> [Required action]: In the email thread on the mon switch from leveldb to rocksdb, roughly how many params does Howard Chu say RocksDB has?

[Extracted text Boundary: Start]

Re: mon switch from leveldb to rocksdb

Gregory Farnum <gfarnum@xxxxxxxxxx> · Tue, 3 May 2016 09:41:01 -0700

On Tue, May 3, 2016 at 6:34 AM, Mark Nelson <mnelson@xxxxxxxxxx> wrote:
> On 05/02/2016 02:00 PM, Howard Chu wrote:
>>
>> Sage Weil wrote:
>>>
>>> 1) Thoughts on moving to rocksdb in general?
>>
>>
>> Are you actually prepared to undertake all of the measurement and tuning
>> required to make RocksDB actually work well? You're switching from an
>> (abandoned/unsupported) engine with only a handful of config parameters
>> to one with ~40-50 params, all of which have critical but unpredictable
>> impact on resource consumption and performance.
>>
>
> You are absolutely correct, and there are definitely pitfalls we need to
> watch out for with the number of tunables in rocksdb.  At least on the
> performance side two of the big issues we've hit with leveldb compaction
> related.  In some scenarios compaction happens slower than the number of
> writes coming in resulting in ever-growing db sizes.  The other issue is
> that compaction is single threaded and this can cause stalls and general
> mayhem when things get really heavily loaded.  My hope is that if we do go
> with rocksdb, even in a sub-optimally tuned state, we'll be better off than
> we were with leveldb.
>
> We did some very preliminary benchmarks a couple of years ago (admittedly a
> too-small dataset size) basically comparing the (at the time) stock ceph
> leveldb settings vs rocksdb.  On this set size, leveldb looked much better
> for reads, but much worse for writes.

That's actually a bit troubling — many of our monitor problems have
arisen from slow reads, rather than slow writes. I suspect we want to
eliminate this before switching, if it's a concern.

...Although I think I did see a monitor caching layer go by, so maybe
it's a moot point now?

[Extracted text Boundary: End]
[Material provided Boundary: Start]

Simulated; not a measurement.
{"formula": "CeNiAl", "space_group": "P-62m", "property": "Bader charges", "method": {"name": "r²SCAN, with Bader's analysis of the density", "program": "our DFT code", "known_error": "In our tests on over 100 crystals, our DFT code's and VASP's mean charges of an element differed by 0.01 e in the median, and by about 0.3 e at most, in perchlorates, where our DFT code's match a calculation with all the electrons."}, "notes": ["Sites are numbered by element in the order of the structure's list, and are given only where an element's atoms differ by 0.05 e or more.", "A Bader charge is not an oxidation state: in a salt it's usually smaller, and in an alloy it also counts how the atoms share the space.", "Our own script averages the atoms' charges, and gives any maximum of the density on a bond between two like atoms of a non-metal or metalloid to those atoms.", "Electrons between the atoms, as in an electride, count as an atom's unless the density has a maximum there.", "The remaining notes are on the crystal's structure and ground state.", "r²SCAN leaves the 4f electron of trivalent Ce at the Fermi level, which can make an insulator a metal. A partly filled 4f shell has several states in r²SCAN, and a calculation can end in one that is up to 0.1 eV per atom above the lowest."], "caution": "The crystal's structure or ground state is in some doubt; see the notes after the results.", "structure": {"cell": {"a": 6.88, "c": 4.01}, "sites": [["Ce", "3f", 0.4251, 0, 0], ["Ni", "1a", 0, 0, 0], ["Ni", "2d", "1/3", "2/3", 0.5], ["Al", "3g", 0.77, 0, 0.5]], "relaxed_in": "r²SCAN", "starting_structure": "a calculated one from the Materials Project"}, "values": {"mean_charges_e": {"Ce": 1.17, "Ni": -1.75, "Al": 0.58}, "charges_of_unlike_sites_e": {"Ni1": -2.52, "Ni2": -1.36}, "mean_basin_volumes_Å3": {"Ce": 20.2, "Ni": 20.8, "Al": 13.7}}, "ground_state": {"method": "r²SCAN", "program": "our DFT code", "energy_above_hull_meV_per_atom": 0, "magnetic_order": "none"}, "notes_on_the_results": {"notes": ["The remaining notes are on the crystal's structure and ground state.", "Learned potentials relaxed some other structures of this formula and put them higher, and DFT didn't calculate them, so one may still be lower."]}, "run_times": {"this_property": ["Our DFT code, r²SCAN single point with Bader charges (9 atoms, 588 k-points): 66 s on 4 vCPUs (AMD EPYC)."]}}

[Material provided Boundary: End]

> [Solution to the exercise]: ~40-50